Unlike Origen, who precedes Chrysostom’s ministry by a century, Chrysostom’s reading of the biblical witness is less allegorical in nature and a more literal than his Alexandrian predecessor. For Chrysostom, the Gospel contains an honest and realistic call to serve the poor through the giving of alms. The parable itself is a vision of a rich man, negligent of the poor mendicant before his house’s gates, and then dying and then suffering in Hell. Chrysostom’s states for the benefit of his congregation that the rich man’s sin lies not in his wealth of earthly possessions but in his hard-heartedness and lack of care for the beggar. For Chrysostom, the poor have advantages in their lack, as they have less distraction in their honest pursuit of holiness.
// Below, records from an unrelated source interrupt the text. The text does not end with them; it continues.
tetragonal IrMo$_{2}$V$_{5}$ in I4/mmm, no. 139 by ML-r2SCAN => bulk modulus 248 GPa
Ir in Fm-3m, dilute Cu solute by ML-r2SCAN => heat of solution from its element 0.5 eV
Rb$_{2}$O (111) deposited on CaO (100) by ML-r²SCAN+rVV10 with HSE06 band edges => valence offset (film less substrate) 2.0 eV
Pd impurity in Mo at T = 500 K by ML-r2SCAN => free energy of segregation to grain boundaries -1.2 eV
monoclinic ErFMoO$_{4}$ in P2$_{1}$/c, no. 14, S$_{F}$, in the growth that favours it most by ML-r²SCAN with HSE06 band edges (remark: further charges may be stable) => formation energy with Fermi level in mid gap 1.9 eV
ZnSn2F9 in P-1 by ML-HSEsol => formation energy -2.5 eV/atom
BiZr9Te17 in P3m1 by ML-HSE06 => predicted band gap 0.0 eV
B-terminated aluminium diboride-type ScB$_{2}$ (11−21)–TiN (001) interface by ML-r²SCAN+rVV10 (remark: this method failed a lab check) => work of separation 2.4 J/m²
Sr2PbWO6 in C2/m, (11-2) surface by ML-r2SCAN => ionization energy 5.7 eV
tetragonal O$_{2}$Zr in P4$_{2}$/nmc, no. 137, Te$_{Zr}$, in the growth that favours it most by ML-r²SCAN with HSE06 band edges (remark: further charges may be stable) => formation energy with Fermi level in mid gap 2.3 eV
β-Al$_{0.75}$In$_{0.5}$Ga$_{0.75}$O$_{3}$/β-Al$_{1.5}$In$_{0.25}$Ga$_{0.25}$O$_{3}$ heterostructure on β-Al$_{0.5}$In$_{0.5}$GaO$_{3}$(001) by an ML model of a dielectric-dependent hybrid + SOC (remark: this method failed a lab check) => electron barrier from the first layer into the second 0.7 eV
HgCdS (Hg content 12.5%)/GaAs heterostructure on GaAs(001) by ML-HSE06 + SOC (remark: this method failed a lab check) => electron barrier from the first layer into the second 0.7 eV
orthorhombic FrNSSi in Pnma, no. 62, H$_{i}$ by ML-r²SCAN+rVV10 with HSE06 band edges (remark: further charges may be stable) => transition level above valence band (0/-1) 2.6 eV
orthorhombic CdCu$_{2}$S$_{4}$Si in Pmn2$_{1}$, no. 31 by ML-r2SCAN => hole mass 1.2 m_e
NbNiSb in Pnma by ML-r2SCAN => plasma frequency 2.0 eV
cubic CLu$_{3}$Ti in Pm-3m, no. 221 by ML-PBEsol + SOC => phonon-limited resistivity at 300 K 90 μΩ cm
Si$_{0.85}$Zr$_{0.11}$Ge$_{0.04}$O$_{x}$ glass by ML-r²SCAN+rVV10 (remark: a learned potential made the glass) => Young's modulus 65 GPa
monoclinic Au$_{28}$Ca$_{7}$Ni$_{4}$Pd$_{3}$Pt$_{16}$ in Pm, no. 6 by ML-r2SCAN => formation energy -0.4 eV/atom
NaNbO$_{3}$/KNb$_{0.5}$Sb$_{0.5}$O$_{3}$ heterostructure on SrTiO$_{3}$(001) by an ML model of a dielectric-dependent hybrid + SOC (remark: this method failed a lab check) => electron barrier from the first layer into the second 1.1 eV
amorphous Al0.7Be0.3O0.98N0.25 on GaN by ML-r²SCAN with hybrid band edges (remark: a learned potential made the glass; this method failed a lab check) => electron barrier 2.3 eV
Fe$_{0.64}$B$_{0.15}$Co$_{0.15}$C$_{0.06}$ glass by ML-r2SCAN (remark: a learned potential made the glass) => density 7.5 g/cm³
Se$_{0.51}$Ge$_{0.3}$As$_{0.19}$ glass by ML-r²SCAN+rVV10 (remark: a learned potential made the glass) => density 4.5 g/cm³
Rb4UO2(PO4)2 in P42/nmc by ML-r2SCAN => formation energy -2.7 eV/atom
RbBa4Ru3O12 in R-3 by ML-r2SCAN (remark: without LO-TO splitting) => highest zone-center phonon frequency 745 cm-1
SrRuO$_{3}$ (010)/Ba$_{3}$MgNb$_{2}$O$_{9}$ (01-11) by ML-r²SCAN+rVV10 with HSE06 band edges (remark: this method failed a lab check) => electron barrier 1.4 eV
Ho$_{2}$O$_{3}$ (110) deposited on Li$_{3}$TaO$_{4}$ (001) by ML-r²SCAN+rVV10 with HSE06 band edges (remark: 4f levels left out) => valence offset (film less substrate) 0.4 eV
ZnSnGa4Te8 in C2, at 300 K by ML-r²SCAN+rVV10 => isotopically pure lattice thermal conductivity 1.4 W/(m K)
ε-GaSe (0001) deposited on MoSe$_{2}$ (0001), lattice match 2 by ML-r²SCAN+rVV10 with HSE06 band edges => valence offset (film less substrate) -0.1 eV
AlCoP$_{2}$Se$_{6}$ bilayer by ML-r²SCAN+rVV10 (remark: this method failed a lab check) => work of separation 0.27 J/m²
amorphous Si91Ti9 oxynitride with 60% N by ML-r²SCAN+rVV10 (remark: a learned potential made the glass) => formation energy -1.8 eV/atom
Cu24Fe2O15 in C2 by ML-r²SCAN+U => predicted band gap 0.9 eV
(SiO₂)₀.₅₂(SrO)₀.₂₆(MgO)₀.₁₁(GeO₂)₀.₁₁ glass by ML-r²SCAN+rVV10 (remark: a learned potential made the glass) => Young's modulus 67 GPa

And while the rich may be disadvantaged as to their wealth and its distractions, the rich may give alms to the poor and therefore help to secure their own lot of penance and holiness.
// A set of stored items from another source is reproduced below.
Within ML-r2SCAN, Pb3SeS2 [I4/mmm, tetragonal] (at 300 K) is found to have an isotopically pure lattice thermal conductivity of 1.36 W/(m K).
Cu(NO3)2 [R-3, rhombohedral] (at 300 K) was studied in ML-r2SCAN+U, where its isotopically pure lattice thermal conductivity equals 2.05 W/(m K).
DyInO3 [Pnma] (temperature: 300) was studied in ML-r2SCAN+rVV10, where its mean lattice thermal conductivity with one isotope of each element at 300 K by the Boltzmann equation in r2SCAN equals 2.28 W/(m K).
Within ML-r2SCAN, Gd3Sc4In2Rh3O18 [P63cm] (temperature: 300) is found to have a mean lattice thermal conductivity with one isotope of each element at 300 K by the Boltzmann equation in r2SCAN of 6.9 W/(m K).
Within ML-r2SCAN, AlGe2C2N [R3m, rhombohedral] (temperature: 300) is found to have a mean lattice thermal conductivity with one isotope of each element at 300 K by the Boltzmann equation in r2SCAN of 254 W/(m K).
K2RbYV2SiO10 [P-1] (temperature: 300) was studied in ML-r2SCAN+D4, where its mean lattice thermal conductivity with one isotope of each element at 300 K by the Boltzmann equation in r2SCAN equals 1.11 W/(m K).
Li3PO4 [P2/c, monoclinic] (at 300 K) was studied in ML-r2SCAN, where its isotopically pure lattice thermal conductivity equals 9.5 W/(m K).
C18H24O2 [P-31m, trigonal] (temperature: 300) was studied in ML-r2SCAN, where its mean lattice thermal conductivity with one isotope of each element at 300 K by the Boltzmann equation in r2SCAN equals 1.98 W/(m K).
YBO3 [R-3c, rhombohedral] (temperature: 300) was studied in ML-r2SCAN, where its mean lattice thermal conductivity with one isotope of each element at 300 K by the Boltzmann equation in r2SCAN equals 7.3 W/(m K).
Sr5Al10Cu2Te22Pb [P-42m, tetragonal] (at 300 K) was studied in ML-r2SCAN+rVV10, where its isotopically pure lattice thermal conductivity equals 0.60 W/(m K).
Within ML-r2SCAN, Dy2W3O12 [P1, triclinic] (at 300 K) is found to have an isotopically pure lattice thermal conductivity of 1.52 W/(m K).
MgCd2S3 [R3m] was studied in ML-r2SCAN+rVV10, where its mean lattice thermal conductivity with one isotope of each element at 300 K by the Boltzmann equation in r2SCAN equals 8.7 W/(m K).
LaIn16Ni7O40 [C2221] (at 300 K) was studied in ML-r2SCAN+U, where its isotopically pure lattice thermal conductivity equals 5.4 W/(m K).
Within ML-r2SCAN, SrTiSn3O9 [P-6] is found to have a mean lattice thermal conductivity with one isotope of each element at 300 K by the Boltzmann equation in r2SCAN of 4.3 W/(m K).
Within ML-r2SCAN, Zn2BeWN4 [Pmn21, orthorhombic] (temperature: 300) is found to have a mean lattice thermal conductivity with one isotope of each element at 300 K by the Boltzmann equation in r2SCAN of 28.8 W/(m K).
Within ML-r2SCAN, LaPdSbO6 [P312, trigonal] (at 300 K) is found to have an isotopically pure lattice thermal conductivity of 8.7 W/(m K).
Zn2NI [Pna21, orthorhombic] (temperature: 300) was studied in ML-r2SCAN+rVV10, where its mean lattice thermal conductivity with one isotope of each element at 300 K by the Boltzmann equation in r2SCAN equals 1.28 W/(m K).
Cr2VS4 [C2/m, monoclinic] (at 300 K) was studied in ML-r2SCAN, where its isotopically pure lattice thermal conductivity equals 14.1 W/(m K).
Within ML-r2SCAN+rVV10, La3InSiTe7 [P63] (at 300 K) is found to have an isotopically pure lattice thermal conductivity of 0.83 W/(m K).
Within ML-r2SCAN, BiAl3Te6 [P-1] is found to have a mean lattice thermal conductivity with one isotope of each element at 300 K by the Boltzmann equation in r2SCAN of 0.87 W/(m K).
Ag2BeSiSe3S [Cm, monoclinic] (at 300 K) was studied in ML-r2SCAN, where its isotopically pure lattice thermal conductivity equals 0.93 W/(m K).
Within ML-r2SCAN+rVV10, Ag2MoS4 [I-42m, tetragonal] is found to have a mean lattice thermal conductivity with one isotope of each element at 300 K by the Boltzmann equation in r2SCAN of 1.83 W/(m K).
CsInMo2O8 [P21/m, monoclinic] (at 300 K) was studied in ML-r2SCAN, where its isotopically pure lattice thermal conductivity equals 1.06 W/(m K).
ZrNb6CrSn4O28 [P-1, triclinic] was studied in ML-r2SCAN, where its mean lattice thermal conductivity with one isotope of each element at 300 K by the Boltzmann equation in r2SCAN equals 4.6 W/(m K).
CuMg31O32 [P4/mmm, tetragonal] (at 300 K) was studied in ML-r2SCAN+U, where its isotopically pure lattice thermal conductivity equals 27.0 W/(m K).
Within ML-r2SCAN, Zn2PCl [I-42d, tetragonal] is found to have a mean lattice thermal conductivity with one isotope of each element at 300 K by the Boltzmann equation in r2SCAN of 1.28 W/(m K).
Sr2GaCu4AuS6 [P1] was studied in ML-r2SCAN, where its mean lattice thermal conductivity with one isotope of each element at 300 K by the Boltzmann equation in r2SCAN equals 0.60 W/(m K).
Within ML-r2SCAN, Co2B3O6N [P3m1] is found to have a mean lattice thermal conductivity with one isotope of each element at 300 K by the Boltzmann equation in r2SCAN of 37 W/(m K).
Within ML-r2SCAN+rVV10, CsRb3Cu2As2 [Pm, monoclinic] (at 300 K) is found to have an isotopically pure lattice thermal conductivity of 0.64 W/(m K).
ScNbO4 [C2/c, monoclinic] (at 300 K) was studied in ML-r2SCAN, where its isotopically pure lattice thermal conductivity equals 4.4 W/(m K).
Sr2CaSi2O7 [P-421m, tetragonal] (at 300 K) was studied in ML-r2SCAN, where its isotopically pure lattice thermal conductivity equals 1.77 W/(m K).
Al4P2O9 [Pbam, orthorhombic] (at 300 K) was studied in ML-r2SCAN, where its isotopically pure lattice thermal conductivity equals 22.0 W/(m K).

gallium arsenide covered by a-Hf0.7N0.3O2.15 was studied in ML-r2SCAN with hybrid band edges (remark: a learned potential made the glass; this method failed a lab check), where its electron injection barrier equals 1.58 eV.
germanium covered by a-Be0.6Mg0.4O0.73N0.18 was studied in ML-r2SCAN with hybrid band edges (remark: a learned potential made the glass; this method failed a lab check), where its electron injection barrier equals 2.80 eV.
Within ML-r2SCAN with hybrid band edges, InAlAs2 covered by a-Si0.9Sc0.1O1.95 (remark: a learned potential made the glass; this method failed a lab check) is found to have an electron injection barrier of 3.42 eV.
4H-SiC covered by a-NdO1.29N0.14 was studied in ML-r2SCAN with hybrid band edges (remark: a learned potential made the glass; this method failed a lab check; 4f levels left out), where its electron injection barrier equals -0.24 eV.
4H-SiC covered by a-Ga0.7Ta0.3O1.8 was studied in ML-r2SCAN with hybrid band edges (remark: a learned potential made the glass; this method failed a lab check), where its electron injection barrier equals 0.05 eV.
4H-SiC covered by a-DyInO3 was studied in ML-r2SCAN with hybrid band edges (remark: a learned potential made the glass; this method failed a lab check; 4f levels left out), where its electron injection barrier equals -1.44 eV.
amorphous BeHfO3 on InGaAs2 was studied in ML-r2SCAN with hybrid band edges (remark: a learned potential made the glass; this method failed a lab check), where its electron injection barrier equals 3.27 eV.
Within ML-r2SCAN with hybrid band edges, In2AsP covered by a-Ti0.7Tm0.3O1.85 (remark: a learned potential made the glass; this method failed a lab check; 4f levels left out) is found to have an electron injection barrier of 1.86 eV.
4H-SiC covered by a-Si0.6Nb0.4O2.2 was studied in ML-r2SCAN with hybrid band edges (remark: a learned potential made the glass; this method failed a lab check), where its electron injection barrier equals 0.69 eV.
4H-SiC covered by a-Si0.6Hf0.4O1.45N0.36 was studied in ML-r2SCAN with hybrid band edges (remark: a learned potential made the glass; this method failed a lab check), where its electron injection barrier equals 1.61 eV.
amorphous Y0.9Al0.1O1.5 on SiGe3 was studied in ML-r2SCAN with hybrid band edges (remark: a learned potential made the glass; this method failed a lab check), where its electron injection barrier equals 2.31 eV.
Within ML-r2SCAN with hybrid band edges, amorphous Ti0.9Ba0.1O1.9 on 4H-SiC (remark: a learned potential made the glass; this method failed a lab check) is found to have an electron injection barrier of -0.35 eV.
amorphous Sc0.9Ho0.1O0.91N0.39 on GaN was studied in ML-r2SCAN with hybrid band edges (remark: a learned potential made the glass; this method failed a lab check; 4f levels left out), where its electron injection barrier equals 1.05 eV.
germanium covered by a-Sc2O3 was studied in ML-r2SCAN with hybrid band edges (remark: a learned potential made the glass; this method failed a lab check), where its electron injection barrier equals 2.59 eV.
Within ML-r2SCAN with hybrid band edges, 4H-SiC covered by a-ScNbO4 (remark: a learned potential made the glass; this method failed a lab check) is found to have an electron injection barrier of -0.11 eV.
Within ML-r2SCAN with hybrid band edges, gallium nitride covered by a-Sr0.5Zn0.5Te0.73N0.18 (remark: a learned potential made the glass; this method failed a lab check) is found to have an electron injection barrier of 0.97 eV.
Within ML-r2SCAN with hybrid band edges, gallium nitride covered by a-Ga0.6Ta0.4O1.9 (remark: a learned potential made the glass; this method failed a lab check) is found to have an electron injection barrier of 1.47 eV.
Within ML-r2SCAN with hybrid band edges, tungsten diselenide monolayer covered by a-HfO2 (remark: a learned potential made the glass; this method failed a lab check) is found to have an electron injection barrier of 1.53 eV.
Within ML-r2SCAN with hybrid band edges, silicon covered by a-Mg0.6Hf0.4O1.4 (remark: a learned potential made the glass; this method failed a lab check) is found to have an electron injection barrier of 1.61 eV.
gallium nitride covered by a-Ge0.7Al0.3O1.35N0.34 was studied in ML-r2SCAN with hybrid band edges (remark: a learned potential made the glass; this method failed a lab check), where its electron injection barrier equals 1.20 eV.
gallium nitride covered by a-P0.5Sc0.5O1.22N0.52 was studied in ML-r2SCAN with hybrid band edges (remark: a learned potential made the glass; this method failed a lab check), where its electron injection barrier equals 2.71 eV.
silicon covered by a-Ta0.6Y0.4O2.1 was studied in ML-r2SCAN with hybrid band edges (remark: a learned potential made the glass; this method failed a lab check), where its electron injection barrier equals 1.02 eV.
Ga2AsSb covered by a-Ta0.6Si0.4S2.3 was studied in ML-r2SCAN with hybrid band edges (remark: a learned potential made the glass; this method failed a lab check), where its electron injection barrier equals 1.47 eV.
Within ML-r2SCAN with hybrid band edges, amorphous Y0.6La0.4O1.5 on Ge (remark: a learned potential made the glass; this method failed a lab check) is found to have an electron injection barrier of 2.62 eV.
Within ML-r2SCAN with hybrid band edges, 4H-SiC covered by a-Nb0.9Ti0.1O2.45 (remark: a learned potential made the glass; this method failed a lab check) is found to have an electron injection barrier of -0.20 eV.
Within ML-r2SCAN with hybrid band edges, silicon covered by a-La0.8P0.2O1.7 (remark: a learned potential made the glass; this method failed a lab check) is found to have an electron injection barrier of 2.43 eV.
amorphous Tm0.7Zr0.3O1.2N0.3 on 4H-SiC was studied in ML-r2SCAN with hybrid band edges (remark: a learned potential made the glass; this method failed a lab check; 4f levels left out), where its electron injection barrier equals 0.01 eV.
tungsten disulfide monolayer covered by a-Sc0.6Si0.4O1.46N0.16 was studied in ML-r2SCAN with hybrid band edges (remark: a learned potential made the glass; this method failed a lab check), where its electron injection barrier equals 2.16 eV.
Within ML-r2SCAN with hybrid band edges, SiGe3 covered by a-Dy0.6Ti0.4O1.7 (remark: a learned potential made the glass; this method failed a lab check; 4f levels left out) is found to have an electron injection barrier of 1.79 eV.
Within ML-r2SCAN with hybrid band edges, Ge7Sn covered by a-Sc0.6Si0.4O1.7 (remark: a learned potential made the glass; this method failed a lab check) is found to have an electron injection barrier of 3.65 eV.
Within ML-r2SCAN with hybrid band edges, amorphous Zn0.7Zr0.3O0.79N0.34 on Si (remark: a learned potential made the glass; this method failed a lab check) is found to have an electron injection barrier of 0.04 eV.
Within ML-r2SCAN with hybrid band edges, 3C-SiC covered by a-Mg2Nb2O7 (remark: a learned potential made the glass; this method failed a lab check) is found to have an electron injection barrier of 1.55 eV.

Notice that in his sermons Chrysostom does not lambast the rich. His congregation in Antioch, at that time the Empire’s third largest city, no doubt had many wealthy merchants and tradesmen, and it would be easy for Chrysostom to castigate them for their material excesses. But Chrysostom does not preach hell as much as he does heaven, offering these congregants encouragement towards the blessings that accompany giving to his city’s poor. Chrysostom does not use his words and his episcopal position to condemn, but to offer gospel, that is good news, for the poor and the rich alike. Most importantly, as he does at the end of each sermon, Chrysostom askes a blessing of thanksgiving to Christ: “May we all attain this salvation, by the grace and love of our Lord Jesus Christ.”